Practical Machine Learning with Python and Keras

Practical Machine Learning with Python and Keras

AI Business

October 2, 2019

23 Min Read

by Daniel Pyrathon, Kite 2 October 2019

Table of Contents

What is machine learning, and why do we care?

Machine learning is a field of artificial intelligence that uses statistical techniques to give computer systems the ability to “learn” (e.g., progressively improve performance on a specific task) from data, without being explicitly programmed. Think of how efficiently (or not) Gmail detects spam emails, or how good text-to-speech has become with the rise of Siri, Alexa, and Google Home.

Some of the tasks that can be solved by implementing Machine Learning include:

  • Anomaly and fraud detection: Detect unusual patterns in credit card and bank transactions.

  • Prediction: Predict future prices of stocks, exchange rates, and now cryptocurrencies.

  • Image recognition: Identify objects and faces in images.

Machine Learning is an enormous field, and today we’ll be working to analyze just a small subset of it.

Supervised Machine Learning

Supervised learning is one of Machine Learning’s subfields. The idea behind Supervised Learning is that you first teach a system to understand your past data by providing many examples to a specific problem and desired output. Then, once the system is “trained”, you can show it new inputs in order to predict the outputs.

How would you build an email spam detector? One way to do it is through intuition – manually defining rules that make sense: such as “contains the word money”, or “contains the word ‘Western Union’”. While manually built rule-based systems can work sometimes, often it becomes hard to create or identify patterns and rules based only on human intuition. By using Supervised Learning, we can train systems to learn the underlying rules and patterns automatically with a lot of past spam data. Once our spam detector is trained, we can feed it new a new email so that it can predict how likely an email is a spam.

Earlier I mentioned that you can use Supervised Learning to predict an output. There are two primary kinds of supervised learning problems: regression and classification.

  • In regression problems, we try to predict a continuous output. For example, predicting the price (real value) of a house when given its size.

  • In classification problems, we try to predict a discrete number of categorical labels. For example, predicting if an email is spam or not given the number of words within it.

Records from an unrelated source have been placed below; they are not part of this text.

We ran GGA-PBEsol on CsYHgSe$_3$ (Cmcm, No. 63) ((001) in-plane biaxial strain of -1%) and found that its directionally averaged hole effective mass (harmonic mean) is 0.393 m_e, its E(ε) − E(0) is 1.211 meV per atom and its avg. in-plane stress (+ = tension) is -0.610 GPa.
We ran GGA-PBEsol on SrBaHfTiO$_6$ (P4/mmm, No. 123) (remark: doubtful) and found that its directionally averaged hole effective mass (harmonic mean) is 1.368 m_e.
We ran TASK on InAlS$_3$ (Cm, No. 8) (under uniaxial strain of -3% in the [010] direction) and found that its directionally averaged hole effective mass (harmonic mean) is 0.624 m_e.
We ran r²SCAN on CsMgI$_3$ (P6$_3$/mmc, No. 194) and found that its directionally averaged hole effective mass (harmonic mean) is 0.996 m_e.
We ran PBE+D3(BJ) on WMo$_3$Se$_3$S$_3$Te$_2$ (Pm, No. 6) and found that its directionally averaged hole effective mass (harmonic mean) is 3.179 m_e.
When ordered Ge$_{0.5}$Sn$_{2.5}$N$_4$ (I$\bar{4}$, No. 82) is calculated with GGA-PBE (remark: doubtful: the gap is so narrow that the bands may be inverted), the directionally averaged hole effective mass (harmonic mean) is 1.699 m_e.
We ran GGA-PBEsol on HfSnO4 (P21/m) (remark: doubtful) and found that its directionally averaged hole effective mass (harmonic mean) is 2.362 m_e.
When K$_2$AuYCl$_6$ (Fm$\bar{3}$m, No. 225) is calculated with GGA-PBE, the directionally averaged hole effective mass (harmonic mean) is 0.847 m_e.
We ran RPBE on Be$_2$GaN$_2$Cl (P$\bar{6}$m2, No. 187) (remark: doubtful) and found that its directionally averaged hole effective mass (harmonic mean) is 0.791 m_e.
We ran GLLB-SC on CaCdAsI (Pmm2, No. 25) (at 1 GPa) (remark: doubtful) and found that its directionally averaged hole effective mass (harmonic mean) is 1.925 m_e.
We ran GGA-PBEsol on HfSiO$_4$ (C2, No. 5) (at 4 GPa) (remark: doubtful) and found that its directionally averaged hole effective mass (harmonic mean) is 2.976 m_e.
When MgZn$_2$O$_3$ (R3, No. 146) (under biaxial strain of +2.4% in the (0001) plane, other dimensions fixed) is calculated with GGA-PBEsol, the directionally averaged hole effective mass (harmonic mean) is 0.664 m_e, the E(ε) − E(0) is 12.18 meV per atom and the avg. in-plane stress (+ = tension) is 6.863 GPa.
When alpha-SnSe (Pnma) (-1.2% biaxial strain in the (100) plane) is calculated with LDA (remark: doubtful: the gap is so narrow that the bands may be inverted), the directionally averaged hole effective mass (harmonic mean) is 0.175 m_e. As measured, unstrained SnSe (Pnma) has a hole mass of 0.35 m_e (photoemission).
We ran GGA-PBEsol on ordered Zr$_{0.5}$Ti$_{0.5}$O$_2$ (C2/m, No. 12) ((001) in-plane biaxial strain of -0.5%) (remark: doubtful) and found that its directionally averaged hole effective mass (harmonic mean) is 2.331 m_e.
When Bi$_2$FeAlO$_6$ (R3, No. 146) is calculated with BLYP (remark: doubtful), the directionally averaged hole effective mass (harmonic mean) is 4.203 m_e.
We ran GGA-PBE on Tl$_3$SbTe$_3$ (R3m, No. 160) (+1.5% shear, axes [1$\bar{1}$00] and [0001]) and found that its directionally averaged hole effective mass (harmonic mean) is 0.551 m_e, its E(ε) − E(0) is 0.100 meV per atom and its stress in shear is 0.061 GPa.
When α-MoTe$_2$ ((0001) in-plane biaxial strain of +0.75%) is calculated with GLLB-SC, the directionally averaged hole effective mass (harmonic mean) is 1.428 m_e.
When YGaN$_2$ (R$\bar{3}$m, No. 166) is calculated with LDA, the directionally averaged hole effective mass (harmonic mean) is 0.703 m_e.
When Ca$_2$PF (P$\bar{3}$m1, No. 164) is calculated with GGA-PBEsol, the directionally averaged hole effective mass (harmonic mean) is 0.415 m_e.
We ran PBEsol+U on NaLaHf$_2$O$_6$ (P4/mmm, No. 123) (at the lattice parameters of NaLaTi$_2$O$_6$) (remark: doubtful) and found that its directionally averaged hole effective mass (harmonic mean) is 0.769 m_e.
When CdZnW$_2$O$_8$ (P2, No. 3) is calculated with GGA-PBE (remark: doubtful), the directionally averaged hole effective mass (harmonic mean) is 1.157 m_e.
We ran GGA-PBE on LiAgCl$_2$ (P4/mmm, No. 123) (remark: doubtful) and found that its directionally averaged hole effective mass (harmonic mean) is 0.666 m_e.
We ran vdW-DF-cx on Ba2SrZr3O9 (Pmm2) (remark: doubtful) and found that its directionally averaged hole effective mass (harmonic mean) is 1.365 m_e.
We ran r²SCAN on Sr$_2$ZrPbO$_6$ (Fm$\bar{3}$m, No. 225) (remark: doubtful) and found that its directionally averaged hole effective mass (harmonic mean) is 1.294 m_e.
When Mg$_2$Cd$_4$Se$_3$Te$_3$ (P3m1, No. 156) (uniaxial strain ∥ [11$\bar{2}$0]: -2.4%, transverse dimensions constant) is calculated with r²SCAN (remark: doubtful: the differences between the cells may be largely numerical noise or rounding), the directionally averaged hole effective mass (harmonic mean) is 0.341 m_e.
When CdZn3S4 (P3m1) is calculated with GGA-PBE, the directionally averaged hole effective mass (harmonic mean) is 0.489 m_e.
We ran GGA-PBEsol on Cs$_2$PdF$_6$ (Fm$\bar{3}$m, No. 225) (remark: doubtful) and found that its directionally averaged hole effective mass (harmonic mean) is 5.578 m_e.
When Ge2GaSbTe5 (Cm) is calculated with rSCAN (remark: doubtful: the gap is so narrow that the bands may be inverted), the directionally averaged hole effective mass (harmonic mean) is 0.159 m_e.
When Sr$_2$CaTi$_2$O$_7$ (I4mm, No. 107) (under uniaxial strain of -0.75% in the [001] direction) is calculated with GGA-PBE, the directionally averaged hole effective mass (harmonic mean) is 1.356 m_e, the E(ε) − E(0) is 0.529 meV per atom and the uniaxial stress (+ tensile, − compressive) is -1.613 GPa.
When SnO$_2$ (Fd$\bar{3}$m, No. 227) is calculated with GGA-PBEsol (remark: doubtful), the directionally averaged hole effective mass (harmonic mean) is 3.098 m_e.
We ran rVV10 on tungstenite (WS$_2$) (P6$_3$/mmc, No. 194) (under uniaxial strain of -1.5% in the [11$\bar{2}$0] direction) and found that its directionally averaged hole effective mass (harmonic mean) is 0.701 m_e, its E(ε) − E(0) is 2.949 meV per atom and its uniaxial stress (+ tensile, − compressive) is -3.381 GPa. Experiment gives WS2 (single layer, P63/mmc) a hole mass of 0.39 m_e (monolayer, film, 300 K, parabolic fit of ARPES bands).
We ran r²SCAN on PbZrO$_3$ (P4mm, No. 99) and found that its directionally averaged hole effective mass (harmonic mean) is 0.606 m_e.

You can’t talk about Supervised Machine Learning without talking about supervised learning models – it’s like talking about programming without mentioning programming languages or data structures. In fact, the learning models are the structures that are “trained,” and their weights or structure change internally as they mold and understand what we are trying to predict. There are plenty of supervised learning models, some of the ones I have personally used are:

  • Random Forest

  • Naive Bayes

  • Logistic Regression

  • K Nearest Neighbors

Today we’ll be using Artificial Neural Networks (ANNs) as our model of choice.

Understanding Artificial Neural Networks

ANNs are named this way because their internal structure is meant to mimic the human brain. A human brain consists of neurons and synapses that connect these neurons with each other, and when these neurons are stimulated, they “activate” other neurons in our brain through electricity.

In the world of ANNs, each neuron is “activated” by first computing the weighted sum of its incoming inputs (other neurons from the previous layer), and then running the result through activation function. When a neuron is activated, it will, in turn, activate other neurons that will perform similar computations, causing a chain reaction between all the neurons of all the layers.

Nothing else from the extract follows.